→ **TASK REQUIREMENTS**
According to the forum post about Onewarf, how long did he wait outside the raid instances as an applicant for a guild invite?

--- EXCERPTED PASSAGE ---

Onewarf

Some of our very best, and most memorable members

Onewarf

Postby Sparty » Thu Feb 09, 2012 2:49 pm

When Onewarf applied to Death Jesters, we still had the hardcore mentality from Everquest. This was the same as the developers had and that’s what vanilla WoW was. So when he came to us in BWL/MC times, we just didn’t have a lot of room for undergeared players, we were still hitting our stride then. So the best way to prove your dedication, your loyalty, your willingness to a guild, was to go to all the crappy gearing up runs. UBRS, Straths, Scholos, weekend stuff. You wanted the guild to get to know you first so that they would take the chance on you. Well Onewarf spent a lot of time waiting outside the raid instances: 3 months. Yes, he waited that long to raid. He waited that long as an applicant for a guild invite. That’s the kind of dedication he had. That’s how badly he wanted to be a Death Jester. And if I had it my way, I would make every new app, guard the summoning stone outside the raid instance for a week. Just to prove that they wanted to be part of our family, and not just any other raiding guild.

Once we gave him a shot, we were kicking ourselves for not doing it earlier. We could’ve had an awesome mage sooner, instead of a mage that couldn’t do Heigan properly. When Naxx40 came out, we were already tearing up ZG, working on finishing AQ40 and doing a lot of raiding in general. It was about this time that Onewarf and Rootleaf teamed up as one of our best raid leading duos. Rootleaf was the good cop, Onewarf the bad cop. Don’t fucking piss off Onewarf. Get your shit together, go spec properly, get your potions, elixirs, flasks, and “oals.” He was stern, he was demanding, and we would fuck bosses right in the goat ass for him.

He led that contingent of more than half a dozen mages through Naxx and AQ40, rolling ignites wherever he could. He made a number of kill videos for us, Patchwerk, Thaddius, bosses through Naxx and TBC. All posted in our video section.

He led raids through the time of guild killers: M’uru. Weeks of wiping to this boss, a boss that many guild folded to, couldn’t handle the pressure, the perfection of a kill. He didn’t give up and didn’t let us give up, he kept pushing us, even after a rogue child, a rich el guy, and a paladin sandwich artist left. He kept us motivated through a really rough time, and we killed that fucking boss, right in the goat ass. And Kil’Jaeden died quickly after.

And of course he’s from the south, always the butt of our trailerpark, redneck, terrible accent jokes. For some reason, the south breeds amazing raid leaders.

Warf stopped raiding after TBC, helped us out casually when he could. During the end of Wrath, we were running weekend 10mans, VWCS(Very Worst Case Scenario). If you missed bosses in the 25man, you ran with these drunken jokers. So Warf and a few of the other retired officers created VBCS(Very Best Case Scenario): a late night 10man run for retired DJs that stays competitive. They kill bosses at the same rate our main 25man raid does. And when they kill bosses before us, this bunch of 10man carebears, where they hold hands and sing songs to down bosses. Where the biggest problem is how much room you have to shoot your rainbow, well that just pisses us off. That motivates us to play better, to get shit done, and get us back on track.

--- GIVEN DATA ---

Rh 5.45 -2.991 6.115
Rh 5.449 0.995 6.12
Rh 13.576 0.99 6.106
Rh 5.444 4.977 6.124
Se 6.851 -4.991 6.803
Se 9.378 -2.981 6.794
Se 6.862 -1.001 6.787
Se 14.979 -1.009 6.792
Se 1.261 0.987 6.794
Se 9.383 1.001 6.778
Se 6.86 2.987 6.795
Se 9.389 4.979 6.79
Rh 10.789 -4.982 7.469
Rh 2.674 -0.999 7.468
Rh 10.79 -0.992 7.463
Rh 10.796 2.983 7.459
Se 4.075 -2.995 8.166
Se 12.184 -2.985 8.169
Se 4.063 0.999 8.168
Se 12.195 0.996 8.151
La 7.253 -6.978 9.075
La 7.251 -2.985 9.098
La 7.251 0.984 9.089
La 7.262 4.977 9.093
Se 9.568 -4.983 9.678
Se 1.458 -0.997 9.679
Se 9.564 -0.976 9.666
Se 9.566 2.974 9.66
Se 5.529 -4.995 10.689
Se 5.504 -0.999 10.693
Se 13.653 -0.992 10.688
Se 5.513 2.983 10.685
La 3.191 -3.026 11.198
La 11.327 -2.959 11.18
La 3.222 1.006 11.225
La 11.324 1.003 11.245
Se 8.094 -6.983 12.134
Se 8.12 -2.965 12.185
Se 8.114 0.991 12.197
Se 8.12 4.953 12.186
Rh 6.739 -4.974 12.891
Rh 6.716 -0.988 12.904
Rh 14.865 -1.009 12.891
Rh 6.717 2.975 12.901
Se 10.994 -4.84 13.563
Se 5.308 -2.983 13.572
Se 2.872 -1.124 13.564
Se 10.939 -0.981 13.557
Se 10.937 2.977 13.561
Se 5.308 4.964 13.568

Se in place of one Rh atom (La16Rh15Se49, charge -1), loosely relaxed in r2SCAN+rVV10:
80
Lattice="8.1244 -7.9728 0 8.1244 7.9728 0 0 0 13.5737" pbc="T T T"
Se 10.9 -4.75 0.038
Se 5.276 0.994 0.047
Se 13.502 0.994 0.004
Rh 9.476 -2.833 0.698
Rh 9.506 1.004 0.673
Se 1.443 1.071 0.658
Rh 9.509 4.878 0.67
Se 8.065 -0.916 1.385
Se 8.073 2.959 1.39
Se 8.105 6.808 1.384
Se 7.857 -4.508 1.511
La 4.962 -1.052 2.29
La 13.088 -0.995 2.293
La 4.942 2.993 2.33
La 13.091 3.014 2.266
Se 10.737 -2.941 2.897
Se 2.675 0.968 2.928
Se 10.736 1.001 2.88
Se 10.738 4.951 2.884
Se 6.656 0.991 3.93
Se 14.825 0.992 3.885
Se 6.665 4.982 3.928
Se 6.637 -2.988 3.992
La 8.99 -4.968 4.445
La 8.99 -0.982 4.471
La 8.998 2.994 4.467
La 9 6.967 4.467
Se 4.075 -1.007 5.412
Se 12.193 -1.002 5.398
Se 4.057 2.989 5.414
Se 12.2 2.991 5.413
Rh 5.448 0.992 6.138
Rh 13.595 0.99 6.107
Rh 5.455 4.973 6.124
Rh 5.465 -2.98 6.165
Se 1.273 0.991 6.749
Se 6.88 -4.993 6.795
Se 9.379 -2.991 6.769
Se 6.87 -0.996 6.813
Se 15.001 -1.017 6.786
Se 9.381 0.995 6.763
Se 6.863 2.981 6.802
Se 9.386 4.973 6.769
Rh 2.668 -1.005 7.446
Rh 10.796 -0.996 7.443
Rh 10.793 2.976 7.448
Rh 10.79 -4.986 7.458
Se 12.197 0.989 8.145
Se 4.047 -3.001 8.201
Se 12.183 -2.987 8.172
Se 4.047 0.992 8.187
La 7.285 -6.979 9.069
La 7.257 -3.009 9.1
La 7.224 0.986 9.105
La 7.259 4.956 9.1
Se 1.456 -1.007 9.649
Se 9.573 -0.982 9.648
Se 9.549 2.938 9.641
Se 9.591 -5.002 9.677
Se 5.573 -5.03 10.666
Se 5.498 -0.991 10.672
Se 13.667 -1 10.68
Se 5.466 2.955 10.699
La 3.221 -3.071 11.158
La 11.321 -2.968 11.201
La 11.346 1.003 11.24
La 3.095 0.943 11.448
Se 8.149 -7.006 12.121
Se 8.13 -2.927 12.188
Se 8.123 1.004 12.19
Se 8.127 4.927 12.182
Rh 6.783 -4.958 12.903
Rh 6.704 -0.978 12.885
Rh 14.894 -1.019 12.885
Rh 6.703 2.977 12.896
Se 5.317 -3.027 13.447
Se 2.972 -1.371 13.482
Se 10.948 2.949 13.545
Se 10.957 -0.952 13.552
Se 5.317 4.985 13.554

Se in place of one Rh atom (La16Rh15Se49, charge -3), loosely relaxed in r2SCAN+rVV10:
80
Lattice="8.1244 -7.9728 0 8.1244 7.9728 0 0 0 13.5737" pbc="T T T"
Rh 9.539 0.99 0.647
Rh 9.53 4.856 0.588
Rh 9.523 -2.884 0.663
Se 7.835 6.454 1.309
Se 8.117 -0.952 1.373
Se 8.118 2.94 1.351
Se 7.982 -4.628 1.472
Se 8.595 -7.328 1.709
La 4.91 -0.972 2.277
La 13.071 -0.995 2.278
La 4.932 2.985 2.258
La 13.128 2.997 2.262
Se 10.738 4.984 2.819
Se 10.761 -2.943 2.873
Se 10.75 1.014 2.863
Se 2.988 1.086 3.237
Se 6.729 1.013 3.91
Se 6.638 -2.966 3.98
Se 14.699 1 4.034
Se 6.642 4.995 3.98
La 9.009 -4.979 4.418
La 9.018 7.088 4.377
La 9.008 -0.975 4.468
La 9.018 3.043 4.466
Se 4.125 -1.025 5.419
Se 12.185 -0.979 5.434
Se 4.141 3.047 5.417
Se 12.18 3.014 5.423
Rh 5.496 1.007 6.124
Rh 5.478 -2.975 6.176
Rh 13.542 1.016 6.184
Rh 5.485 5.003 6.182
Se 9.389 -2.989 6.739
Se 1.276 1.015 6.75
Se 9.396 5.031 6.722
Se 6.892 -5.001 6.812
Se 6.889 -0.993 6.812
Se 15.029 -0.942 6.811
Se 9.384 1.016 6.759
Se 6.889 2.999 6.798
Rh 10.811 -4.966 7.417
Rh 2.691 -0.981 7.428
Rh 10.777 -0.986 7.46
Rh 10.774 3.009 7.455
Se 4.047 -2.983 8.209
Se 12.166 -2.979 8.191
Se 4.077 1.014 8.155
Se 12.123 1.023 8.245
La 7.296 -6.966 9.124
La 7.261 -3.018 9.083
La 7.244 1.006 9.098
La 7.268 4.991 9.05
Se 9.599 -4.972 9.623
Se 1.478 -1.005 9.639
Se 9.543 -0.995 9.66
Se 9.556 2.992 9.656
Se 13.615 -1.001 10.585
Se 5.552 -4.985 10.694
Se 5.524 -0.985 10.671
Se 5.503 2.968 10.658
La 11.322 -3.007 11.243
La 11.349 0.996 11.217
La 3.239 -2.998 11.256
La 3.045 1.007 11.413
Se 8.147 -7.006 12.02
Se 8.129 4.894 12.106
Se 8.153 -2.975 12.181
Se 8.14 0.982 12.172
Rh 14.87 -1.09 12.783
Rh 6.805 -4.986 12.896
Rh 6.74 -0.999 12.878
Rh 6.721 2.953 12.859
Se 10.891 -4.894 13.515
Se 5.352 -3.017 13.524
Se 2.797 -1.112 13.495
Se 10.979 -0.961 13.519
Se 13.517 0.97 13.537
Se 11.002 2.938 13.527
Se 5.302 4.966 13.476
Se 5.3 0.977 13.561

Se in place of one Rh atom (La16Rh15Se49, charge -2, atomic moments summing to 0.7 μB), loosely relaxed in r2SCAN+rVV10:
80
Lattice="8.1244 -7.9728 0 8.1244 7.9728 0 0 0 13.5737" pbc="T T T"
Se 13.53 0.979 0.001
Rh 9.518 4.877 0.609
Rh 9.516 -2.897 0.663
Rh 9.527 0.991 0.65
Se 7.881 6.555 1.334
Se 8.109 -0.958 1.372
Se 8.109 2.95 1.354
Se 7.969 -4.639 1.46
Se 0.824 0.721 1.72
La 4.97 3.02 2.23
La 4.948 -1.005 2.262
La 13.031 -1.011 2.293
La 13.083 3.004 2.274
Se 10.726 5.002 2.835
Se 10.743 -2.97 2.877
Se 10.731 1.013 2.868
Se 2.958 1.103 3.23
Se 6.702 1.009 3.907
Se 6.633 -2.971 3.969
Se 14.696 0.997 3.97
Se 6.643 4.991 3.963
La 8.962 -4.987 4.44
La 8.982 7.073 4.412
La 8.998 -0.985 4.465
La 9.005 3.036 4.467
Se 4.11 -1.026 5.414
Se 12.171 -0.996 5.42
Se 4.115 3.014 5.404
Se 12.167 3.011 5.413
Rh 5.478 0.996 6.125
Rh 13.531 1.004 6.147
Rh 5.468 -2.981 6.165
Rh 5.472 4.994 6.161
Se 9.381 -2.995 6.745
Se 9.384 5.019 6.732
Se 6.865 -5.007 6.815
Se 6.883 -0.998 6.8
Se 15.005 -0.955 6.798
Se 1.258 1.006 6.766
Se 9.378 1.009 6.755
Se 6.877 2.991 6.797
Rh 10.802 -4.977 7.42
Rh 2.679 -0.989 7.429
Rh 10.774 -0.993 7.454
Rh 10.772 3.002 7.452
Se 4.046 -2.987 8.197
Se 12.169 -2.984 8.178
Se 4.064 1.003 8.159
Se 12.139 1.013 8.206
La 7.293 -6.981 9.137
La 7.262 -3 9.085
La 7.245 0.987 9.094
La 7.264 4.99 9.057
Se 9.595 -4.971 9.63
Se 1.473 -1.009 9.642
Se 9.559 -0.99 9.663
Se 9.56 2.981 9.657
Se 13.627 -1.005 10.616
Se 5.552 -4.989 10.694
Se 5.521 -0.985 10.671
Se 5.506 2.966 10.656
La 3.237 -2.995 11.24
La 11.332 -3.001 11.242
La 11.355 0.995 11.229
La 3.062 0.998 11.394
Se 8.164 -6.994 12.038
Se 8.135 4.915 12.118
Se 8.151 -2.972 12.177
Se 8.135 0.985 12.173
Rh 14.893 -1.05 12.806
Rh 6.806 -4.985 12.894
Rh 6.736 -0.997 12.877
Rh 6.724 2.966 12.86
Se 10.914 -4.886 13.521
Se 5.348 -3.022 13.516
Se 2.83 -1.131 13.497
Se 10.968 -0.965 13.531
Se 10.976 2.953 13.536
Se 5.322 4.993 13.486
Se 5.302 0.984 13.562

---

→ **ANSWER AREA**
3 months.